Projects were offered, but nothing fitted. "You have to have a particular personality to go out there and scratch around - unless you're really lucky. Even then I think they come and find you. That might be naive reasoning, but Kate Winslet and Rachel Weisz were both cast for big films on these shores so they probably knew what they were looking for."
Has it been a source of frustration? "Hollywood does give you a springboard. I read that after doing The Mummy, Rachel can pretty much do more or less what she wants. In that respect it gives you a sort of freedom. But you need to find the right vehicle. She was perfect casting for The Mummy. I'd need to find an equally true part for me to do - if that doesn't sound too worthy."
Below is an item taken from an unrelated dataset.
"r²SCAN+rVV10": {"moments_and_shares": "within VASP's atomic spheres", "by_charge": {"+3": {"is_settled": false, "no_atom_moved_in_this_functional": true, "nearest_atoms_Å": {"S": [2.26, 2.26, 2.26, 2.6, 2.61, 2.62], "Mo": [2.77]}, "largest_move_of_a_host_atom_Å": 0.09, "the_cell's_moment_μB": 0, "highest_filled_orbital": {"eV": -0.65, "percent_on_the_guest": 0}, "lowest_empty_orbital": {"eV": 0.5, "percent_on_the_guest": 15}}, "0": {"is_settled": false, "nearest_atoms_Å": {"S": [1.92], "Mo": [2.31, 2.32, 2.36]}, "largest_move_of_a_host_atom_Å": 1.52, "the_cell's_moment_μB": 1, "moment_on_the_guest_μB": -0.01, "highest_filled_orbital": {"eV": -0.38, "percent_on_the_guest": 1}, "lowest_empty_orbital": {"eV": 0.06, "percent_on_the_guest": 1}}, "-1": {"is_settled": false, "nearest_atoms_Å": {"S": [1.89], "Mo": [2.32, 2.33, 2.33]}, "largest_move_of_a_host_atom_Å": 1.45, "the_cell's_moment_μB": 0, "highest_filled_orbital": {"eV": -0.18, "percent_on_the_guest": 1}, "lowest_empty_orbital": {"eV": 1.15, "percent_on_the_guest": 0}}}}, "HSE06": {"moments_and_shares": "Hirshfeld's and Voronoi's, in our DFT code", "by_charge": {"0": {"nearest_atoms_Å": {"S": [1.91], "Mo": [2.31, 2.32, 2.36]}, "largest_move_of_a_host_atom_Å": 1.53, "the_cell's_moment_μB": 1, "moment_on_the_guest_μB": 0.04, "highest_filled_orbital": {"eV": -0.48, "percent_on_the_guest": 3}, "lowest_empty_orbital": {"eV": 0.42, "percent_on_the_guest": 5}}, "-1": {"nearest_atoms_Å": {"S": [1.88], "Mo": [2.33, 2.33, 2.33]}, "largest_move_of_a_host_atom_Å": 1.46, "the_cell's_moment_μB": 0, "highest_filled_orbital": {"eV": -0.28, "percent_on_the_guest": 5}, "lowest_empty_orbital": {"eV": 1.54, "percent_on_the_guest": 1}}}}, "DD-RSH-CAM": {"moments_and_shares": "Hirshfeld's and Voronoi's, in our DFT code", "by_charge": {"0": {"nearest_atoms_Å": {"S": [1.91], "Mo": [2.31, 2.32, 2.36]}, "largest_move_of_a_host_atom_Å": 1.53, "the_cell's_moment_μB": 1, "moment_on_the_guest_μB": 0.03, "highest_filled_orbital": {"eV": -0.45, "percent_on_the_guest": 3}, "lowest_empty_orbital": {"eV": 0.44, "percent_on_the_guest": 5}}, "-1": {"nearest_atoms_Å": {"S": [1.88], "Mo": [2.33, 2.33, 2.33]}, "largest_move_of_a_host_atom_Å": 1.47, "the_cell's_moment_μB": 0, "highest_filled_orbital": {"eV": -0.26, "percent_on_the_guest": 5}, "lowest_empty_orbital": {"eV": 1.56, "percent_on_the_guest": 1}}}}}, "structure": {"host": {"relaxed_in": "r²SCAN+rVV10", "relaxed_by": "our DFT code", "cell": {"a": 3.175, "c": 18.585}, "sites": [["Mo", "3a", 0, 0, 0], ["S", "3a", 0, 0, 0.2497], ["S", "3a", 0, 0, 0.417]], "starting_structure": "a measured one from the Crystallography Open Database"}, "defect_in_r²SCAN+rVV10": {"supercell_vectors_Å": [[6.351, -3.667, -6.195], [0.0, 7.333, -6.195], [6.351, 3.667, 6.195]], "the_16_nearest_atoms_from_the_guest_by_charge_Å": {"+3, not settled": [["S", 0.0, 1.91, 1.2], ["S", -1.65, -0.96, 1.2], ["S", 1.66, -0.96, 1.2], ["S", -1.6, 0.91, -1.84], ["S", 1.6, 0.92, -1.84], ["S", 0.0, -1.86, -1.85], ["Mo", 0.0, 0.0, 2.77], ["Mo", 0.0, 1.82, -3.39], ["Mo", -1.58, -0.92, -3.4], ["Mo", 1.59, -0.92, -3.4], ["S", -3.21, 1.85, 1.21], ["S", 3.22, 1.85, 1.21], ["S", 0.0, -3.72, 1.21], ["S", 0.0, 3.67, -1.84], ["S", -3.18, -1.84, -1.84], ["S", 3.19, -1.84, -1.84]], "0, not settled": [["S", -0.22, -0.32, 1.88], ["Mo", 1.68, 0.92, -1.29], ["Mo", -1.69, 0.91, -1.31], ["Mo", -0.01, -1.96, -1.31], ["S", 0.0, -0.03, -2.82], ["S", -1.63, 2.63, 0.39], ["S", 1.62, 2.64, 0.4], ["S", 3.14, -0.01, 0.38], ["S", -3.15, -0.01, 0.36], ["S", 1.52, -2.78, 0.36], ["S", -1.54, -2.79, 0.35], ["Mo", 0.0, 3.57, -1.07], ["Mo", 3.15, -1.86, -1.12], ["Mo", -3.16, -1.87, -1.13], ["S", 1.58, 0.88, 3.61], ["S", -1.59, 0.9, 3.63]], "-1, not settled": [["S", -0.04, -0.01, 1.89], ["Mo", 1.67, 0.96, -1.3], ["Mo", -1.67, 0.96, -1.31], ["Mo", 0.0, -1.93, -1.31], ["S", 0.0, -0.01, -2.83], ["S", -1.61, 2.66, 0.4], ["S", -3.11, 0.05, 0.39], ["S", 1.61, 2.66, 0.4], ["S", 3.11, 0.05, 0.4], ["S", 1.5, -2.73, 0.41], ["S", -1.51, -2.73, 0.4], ["Mo", 0.0, 3.63, -1.06], ["Mo", 3.14, -1.82, -1.05], ["Mo", -3.15, -1.83, -1.06], ["S", 1.61, 0.92, 3.69], ["S", 0.0, -1.86, 3.69]]}}}, "notes": {"on all the methods": ["Charges from +3 to −3 were calculated, in a supercell of 48 atoms whose images lie 9.6 Å apart. There, at one mean-value k-point, away from Γ, VASP relaxed 120 defect structures with PBEsol, and then, with r²SCAN+rVV10, the best at each charge that the defect held. A relaxation stops, often at its first step in the second functional, once it is predicted to gain under 4 meV more in the first or 8 meV in the second, and that gain is counted. One that runs out of steps may have up to 50 meV left. The size correction (after Kumagai and Oba) uses a static permittivity of 5.9 to 14.9 by axis. Of the structures in PBEsol, 60 began from random places, at charges of +3, +2, +1, 0 and −1, and four of these came to no usable end. Where PBEsol left other forms near the best there, the lowest few were relaxed in r²SCAN+rVV10 too. That stage, with its finds carried to nearby charges, lowered the first supercell's own state by 0.07 eV at +1, 0.48 eV at 0 and 0.14 eV at −1.", "Each charge's spin was chosen at a k-point that splits degenerate levels, and in PBEsol unless another came close there, so a higher one may be the true one.", "Only its likeliest places and some random ones were calculated, so a lower one may have been missed.", "Only the nearest neighbours are listed, so longer bonds may be left out.", "Every value leaves out spin–orbit coupling, which in r²SCAN+rVV10 narrows the host's gap by 0.03 eV (3%).", "The host was relaxed with its symmetry kept. On a coarser k-mesh that both codes took, VASP's gap with the supercell's PAW files differs from our DFT code's in HSE06 by +0.014 eV (+1.0%), and in DD-RSH-CAM by +0.005 eV (+0.4%).", "DD-RSH-CAM's share of exact exchange comes from the electronic permittivity in r²SCAN, and wasn't made self-consistent. Fitted to the screening in the random-phase approximation on r²SCAN's bands, its inverse range is 1.39 Å⁻¹.", "The search can still miss a lower structure. In 91 settled defects of a random sample, twelve further random starting structures at each charge that they held lowered the least energy at some Fermi level by over 0.1 eV in 11, in r²SCAN's first supercell. The median of those falls was 0.4 eV (17% of the gap), and the largest 1.9 eV. One of them proved to be only scatter in the size correction, and at least one more didn't hold in the larger supercell. Counting unstable charges too, 27 of 424 states fell by over 0.1 eV. This record's values include no such further search.", "At a charge of +1, 0 and −1, the stage with random starts replaced the search's earlier state, for a gain of under 0.5 eV. That earlier state didn't go on to any larger supercell or hybrid, where it could be the lower. We have run the hybrids with and without that stage on 68 such stable states. In the first supercell it lowered a hybrid's energy by over 0.1 eV in 37, and raised one by over 0.1 eV in two, at most by 0.19 eV (3% of that crystal's gap).", "To scale any error here, 0.1 eV is 7% of this crystal's gap in HSE06. The tests and other runs of ours that the methods' notes cite mostly used earlier builds of the programs."], "on r²SCAN+rVV10": ["Aligned by the mean electrostatic potential, HSE06's valence-band top lies 0.29 eV below r²SCAN+rVV10's, and its conduction-band bottom 0.11 eV above r²SCAN+rVV10's, whose gap is 1.03 eV with the supercell's settings. Unless it is said below, a deep level stays put while those edges move, so its depth changes by that edge's shift.", "With r²SCAN+rVV10, VASP also relaxed the states that are stable or nearly so in a larger supercell, of 96 atoms whose images lie 12.7 Å apart, and corrected them likewise. That changed their energies by −0.28 eV at +3, −0.13 eV at +2, −0.13 eV at 0 and −0.26 eV at −1. In that cell they and the perfect crystal were last relaxed with four k-points in place of one, which by itself changed their energies by up to 0.02 eV. One more state was run in that cell, but at a charge of +1, a carrier that was held in the first cell didn't stay localised there, so its energy is less sure. The results include those changes, while the structures and the relaxation that follows a capture are the first cell's. Any other charge takes the change of the nearest one that was repeated. Counting from the valence-band top, the first cell alone gave (0/−1) at 0.36 eV. Not all of that is settled. A still larger cell might move (0/−1) and the formation energy by up to as much again, either way.", "At a charge of −1, it has 1 S at 1.89 Å, and one S atom has moved 1.4 Å away from it. At a charge of 0, with one unpaired electron and 65% of the atoms' spin on one S and two Mo, it has 1 S at 1.92 Å and 2 Mo at 2.32 Å, and one S atom has moved 1.5 Å away from it, and two S have formed a bond of 2.44 Å. At a charge of +3, it has 6 S at 2.26 to 2.62 Å.", "At a charge of 0 the defect can capture an electron from the conduction-band bottom, which frees 1.20 eV. The atoms then move, by 2.4 amu^½ Å in mass-weighted distance, and give 0.15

Despite the odd homegrown stinker (the thriller Rancid Aluminium, for one), the Europeans love her. In the past year she has made two more films yet to be released: I Capture the Castle, based on a Dodie Smith novel; and Secret Passage, about the Spanish Inquisition and the Jewish Diaspora to Istanbul, which has her wheedling out the secret of Venetian glass-making from an Italian noble (played by John Turturro).
The appetite for endless television sagas has dried up somewhat but Fitzgerald has other concerns. She's married to the actor John Sharion, whom she memorably played opposite as Blanche to his Stanley in a dynamic production of A Streetcar Named Desire at the Bristol Old Vic. Now there are babies to think about. Or maybe not.
"I don't know," she confesses. "I'd like it if it just sort of happened. I don't know if it can sort of happen. (She lost a fallopian tube in the ectopic pregnancy.) Were I to have a baby, I'm the kind of person who would go, 'Right, that's it. I want to be with my child'. Enough of my friends and sisters have kids for me to know it's devotional. But it's best not to think about it too much. That's the truth of it."
The older, wiser Fitzgerald knows the truth only hurts those that fear it.